- Waymo announced in a blog post that this week it will launch a pilot in Atlanta for self-driving big-rig trucks.
- The autonomous trucks will carry freight to Google's data centers. "Atlanta is one of the biggest logistics hubs in the country, making it a natural home for Google's logistical operations and the perfect environment for our next phase of testing," the company said in its blog.
- Trained drivers will be in the cabs during the tests to monitor operations and take control if necessary.
Waymo put a fleet of autonomous vehicles (AVs) on the roads in Phoenix last fall to test how they would carry humans. The company also has been testing self-driving semi trucks in Arizona and California over the past year. Its goal has been to transport humans and goods with its emerging technology.
The top U.S. supply chain logistics hubs usually are metropolitan areas that are well connected to multiple freight corridors. That usually means not just access to multiple major highways, but also significant infrastructure for at least one other mode of cargo transport, such as a port or a major airport. Atlanta is well set up to get cargo to most of the country in two days or less via ground or air, joining the ranks of other top U.S. logistics hubs such as Chicago, New York, Dallas and Memphis.
When a city becomes known for being a logistics hub, companies that do a lot of shipping often make it a business hub. Last year Amazon started building a logistics center in Atlanta and in 2016, UPS — which is headquartered in Atlanta — expanded in that city to create the company's third-largest logistics hub, behind centers in Louisville, KY and Chicago.

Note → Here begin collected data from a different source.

Simulation summary

Q: What does r2SCAN+D3(BJ) give for the (010) surface plane of AgOF in C2/m, #12 (4.8 Å thick)?
A: The surface energy is 0.3 J/m^2.

Task: estimate the DFT-PBEsol result for the (001) surface plane of Pd2Te (palladium telluride) in I4/mmm, #139 (8.2 Å thick).
Answer: surface energy 1.3 J/m^2

Q: What does DFT-PBEsol give for the (11-20) surface plane of InAl4N2P3 in R3m, #160 (3.6 Å thick)?
A: The surface energy is 0.6 J/m^2.

Task: estimate the MACE-MPA-0 (machine-learned potential) result for the (11-20) surface plane of NiCuAl2 intermetallic in R3m, #160 (4.1 Å thick).
Answer: surface energy 1.3 J/m^2

Task: estimate the DFT (LDA) result for the (001) surface plane of scheelite-type LiBiF4 (11.2 Å thick) (remark: doubtful: it includes the strain energy of another functional's geometry).
Answer: surface energy 0.9 J/m^2

Q: What does PET-MAD-S 1.6 (machine-learned potential) give for the (100) surface plane of HfNb2N (hafnium niobium nitride) in P4/nmm, #129 (6.5 Å thick)?
A: The surface energy is 2.7 J/m^2.

Q: What does optPBE-vdW give for the (110) surface of CoNi3 in P4/mmm (6.9 Å film) (remark: doubtful: it includes the strain energy of another functional's geometry)?
A: The surface energy is 2.4 J/m^2.

Task: estimate the r2SCAN+D3(BJ)-ATM result for the (11-20) surface of Li2BaSrSb2 in P-3m1 (12.1 Å film).
Answer: surface energy 0.7 J/m^2

Q: What does r2SCAN+SOC give for the (100) surface plane of Y2Pd2In intermetallic in P4/mbm, #127 (11.5 Å thick)?
A: The surface energy is 1.4 J/m^2.

Task: estimate the PET-MAD-S 1.6 (machine-learned potential) result for the (11-20) surface of LaAlSi2 in P-3m1 (10.4 Å film).
Answer: surface energy 1.0 J/m^2

Task: estimate the vdW-DF-C09 result for the (110) surface plane of RuCuAl2 intermetallic in Fm-3m, #225 (4.2 Å thick) (remark: doubtful: it includes the strain energy of another functional's geometry).
Answer: surface energy 2.0 J/m^2

Task: estimate the HSE12 result for the (001) surface plane of SrBiBS4 in C2/m, #12 (14.6 Å thick) (remark: doubtful: it includes the strain energy of another functional's geometry).
Answer: surface energy 0.0 J/m^2

Task: estimate the DFT-PBEsol result for the (100) surface plane of stannite copper cadmium germanium sulfide (10.9 Å thick).
Answer: surface energy 0.8 J/m^2

Task: estimate the SevenNet-l3i5 (machine-learned potential) result for the (110) surface plane of Sc4CoCu3 intermetallic in P4/mmm, #123 (8.9 Å thick).
Answer: surface energy 0.9 J/m^2

Q: What does DFT-r2SCAN give for the (100) surface plane of SrNi4P2 (strontium nickel phosphide) in Cmmm, #65 (9.7 Å thick)?
A: The surface energy is 1.4 J/m^2.

Q: What does TM give for the (100) surface plane of Ba2Mn3As2O2 in I4/mmm, #139 (7.8 Å thick) (remark: not the ground state; doubtful: it includes the strain energy of another functional's geometry)?
A: The surface energy is 1.0 J/m^2.

Task: estimate the DFT-HSE06 result for the (11-20) surface plane of SrMgZn2Si2 (strontium magnesium zinc silicide) in P-3m1, #164 (6.3 Å thick) (remark: doubtful: it includes the strain energy of another functional's geometry).
Answer: surface energy 0.9 J/m^2

Q: What does DFT-r2SCAN give for the (010) surface of Sr2MgSb2 in Cmc21 (8.8 Å film)?
A: The surface energy is 0.6 J/m^2.

Q: What does DFT-PBEsol give for the (111) surface plane of L12 TaRh3 (8.9 Å thick)?
A: The surface energy is 2.8 J/m^2.

Task: estimate the PBEsol+SOC result for the (110) surface plane of TiMnAl2 intermetallic in P4/mmm, #123 (3.9 Å thick) (remark: doubtful: it includes the strain energy of another functional's geometry).
Answer: surface energy 1.9 J/m^2

Q: What does DFT-PBEsol give for the (010) surface plane of Sc5TiAs6 (scandium titanium arsenide) in C2/m, #12 (5.7 Å thick)?
A: The surface energy is 1.5 J/m^2.

Q: What does r2SCAN+rVV10 give for the (100) surface of Mn2Ga5 in P4/mbm (4.3 Å film) (remark: doubtful: it includes the strain energy of another functional's geometry)?
A: The surface energy is 1.3 J/m^2.

Q: What does PET-MAD-S 1.6 (machine-learned potential) give for the (001) surface of BaSnS3 in Pnma (7.3 Å film)?
A: The surface energy is 0.6 J/m^2.

Task: estimate the PET-OMat-S (machine-learned potential) result for the (001) surface of CsAgCl2 in Cmcm (8.3 Å film).
Answer: surface energy 0.1 J/m^2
Simulation summary

V6TiGe (Pm-3, no. 200); r2SCAN, with independent particles; film extinction coefficient at 248 nm 2.99; film RI at 248 nm 1.89
Al3IrSc3Si2 (P-62m, no. 189); DFT-PBEsol; atomic volume 16.8 Å³/atom
SnCu3 (P6_3/mmc, no. 194); DFT-r2SCAN; shear modulus μ 45 GPa; Young's modulus E 119 GPa; vs experiment: SnCu3 (Cmcm): Young's modulus = 108.3 GPa (polycrystal, static compression test); SnCu3 (Pmmn): shear modulus = 46.7 GPa (ultrasonic pulse-echo)
GaO (Imm2, no. 44); r2SCAN+rVV10; mass per unit volume 4.71 g/cc; ΔE vs. competing phases 45 meV/atom; cohesive energy 4.66 eV per atom
rock-salt MgSe (Fm-3m); DFT-HSE06; calculated min. direct gap 3.54 eV; mass per unit volume 4.20 g/cc; ΔE vs. competing phases 16 meV/atom; vs experiment: density = 4.21 g/cm³ (rock salt); MgSe (zinc blende, F-43m): band gap = 4.05 eV (300 K)
Hf2Sb3Te (Cm); r2SCAN+rVV10; ratio of the two largest principal plasma energies (smaller/larger) 0.89; flat-surface solar absorptance 53 %; visible light transmittance of a film 10 nm thick 22 %; −ε1/ε2 at 633 nm 0.00; reflectance at 633 nm 45 %; polarised reflectance contrast ΔR at 633 nm 6 points
GaTa2(112) (I4/mcm, no. 140); DFT-r2SCAN; WF 4.15 eV
Au2SrS2 (I4_1/amd, no. 141); DFT-r2SCAN; lattice thermal conductivity along the most conductive direction at 300 K (BTE, r2SCAN) 1.92 W/(m·K)
beta-PbO (Pbcm, no. 57); HSE06, on the structure from r2SCAN+rVV10; electronic contribution to the relative permittivity at the HSE06 level 5.91
MnAg2SiSe4 (Pc, no. 7); DFT-HSE06; calculated bandgap energy 2.24 eV
TlGaTe2 (I4/mcm); DFT-HSE06; net magnetic moment μ 0.00 Bohr magnetons per atom
CsSb2S4(110) (P-1, no. 2); DFT-r2SCAN; γ_surf 0.19 J/m²
Bi2Se3 (R-3m, no. 166); DFT-HSE06 (remark: with a gap too narrow to bar tunnelling); NMOS DIBL 166 mV/V; n-FET subthreshold swing 85 mV per decade
CsCl-type LiAg (Pm-3m), (111) surface; DFT-r2SCAN; γ_surf 0.78 J/m²
Pd4CaGe2 (P4_2/mnm, no. 136); r2SCAN with the coupling to phonons; Sommerfeld constant from r2SCAN with any spin-orbit coupling correction included 13.30 mJ/(mol K²)
Sc2C3N6 (R-3c, no. 167), temperature: 300, mass of: Sc, mass: 114.8; Boltzmann equation in r2SCAN, with Sc's mass set to 114.8; directionally averaged κL at 300 K from the r2SCAN phonon BTE with one element's mass altered 4.39 W/(m·K); maximum directional κL at 300 K from the r2SCAN phonon Boltzmann transport equation with one element's mass modified 6.03 W/(m·K); κ_lat along the lowest-conductivity axis (T = 300 K, BTE, r²SCAN, mass of one atomic species changed) 3.57 W/(m·K); lattice thermal conductivity anisotropy κ_max/κ_min at 300 K with one element's mass changed (BTE, r2SCAN) 1.69; isotopically pure average lattice thermal conductivity at 300 K (r2SCAN, BTE, one element's mass changed) 4.39 W/(m·K); average phonon linewidth-to-frequency ratio at 300 K from the r2SCAN Boltzmann transport equation with the mass of one element modified 2.36 %
GaBi4Te7 (P-3m1, no. 164); r2SCAN+rVV10; shear modulus μ 14 GPa; Young's modulus E 37 GPa
RaGe6N8 (Imm2, no. 44); DFT-r2SCAN; bulk modulus 134 GPa
titanite-type AlCaSiO4F; DFT-HSE06; HSE06 lattice thermal conductivity in the a direction at 300 K from the phonon BTE 7.77 W/(m·K); HSE06-BTE κl ∥ b at 300 K 6.88 W/(m·K); κL along c at 300 K (HSE06, phonon BTE) 5.55 W/(m·K); phonon mean free path at 50% cumulative lattice thermal conductivity at 300 K (BTE, HSE06) 15.8 nm; mean lattice contribution to the thermal conductivity at 300 K with all elements monoisotopic (Boltzmann equation, HSE06) 7.12 W/(m·K); fractional four-phonon scattering rate Γ4/Γ_tot of heat-carrying phonons at 300 K from the HSE06 Boltzmann transport equation (BTE) 8.6 %
Ga5As3S3 (Cm, no. 8); r2SCAN+rVV10; formation enthalpy -0.59 eV per atom
Zn2SrLi2Si2 (R-3m, no. 166); DFT-PBEsol; formation enthalpy -0.38 eV per atom
Pd13Te2(010) (P-1, no. 2); DFT-r2SCAN; γ_surf 1.09 J/m²
ZnGaPS (R3m); r2SCAN with the gap of HSE06, with independent particles; film extinction coefficient at 365 nm 0.19; film RI at 365 nm 3.34
orthorhombic GeS2; HSE06+D3; atomic volume 24.5 Å³/atom; vs experiment: volume = 24.82 Å³/atom (diffraction)
PbZn2SiP4 (I-4, no. 82); DFT-r2SCAN; formation enthalpy -0.23 eV per atom
WCaO4 (I4_1/a, no. 88); r2SCANh; net magnetic moment μ 0.00 Bohr magnetons per atom
ScBiTeO6 (P-31c, no. 163); r2SCAN+rVV10; formation enthalpy -2.02 eV per atom
SrTiB2O6 (R-3, no. 148); DFT-HSE06; net magnetic moment μ 0.00 Bohr magnetons per atom
B2AsP (I-42d, no. 122); r2SCAN's bands fitted to HSE06's (with spin-orbit coupling); E_CBM − E_VBM of the bands used (HSE06+SOC) 1.79 eV
FeMnLaGe2 (I-4m2, no. 119); DFT-r2SCAN; mass per unit volume 6.93 g/cc; ΔE vs. competing phases 37 meV/atom; cohesive energy 4.45 eV per atom; density of states at the Fermi level 0.20 per eV per atom
ordered ErTe0.5Se0.5 (R3m, no. 160); r2SCAN+rVV10 (remark: only rough, in a semimetal); ratio of the two largest principal plasma energies (smaller/larger) 1
NiIrO4 (Cmmm); r2SCAN+DMFT at 600 K, paramagnetic, with an assumed rate for phonons (remark: with mostly assumed scattering); electrical resistivity at 600 K from dynamical mean-field theory 218 μΩ-cm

Last week, Uber launched a pilot for self-driving cargo trucks in Arizona, where multiple companies have been doing AV tests. But Waymo's choice to station its autonomous truck pilot in Atlanta is a natural fit, given the city's favorable logistics conditions and the ability to test more real-life scenarios.
Although some in the trucking industry are worried about losing their jobs to automation, the companies carrying out pilot programs say that, at least in the short term, AVs will create more jobs because the tests are conducted with human drivers in the vehicle. Others point to the industry's well-known shortage of qualified truckers and say that self-driving trucks could eventually fill that void, rather than squeezing out existing truckers.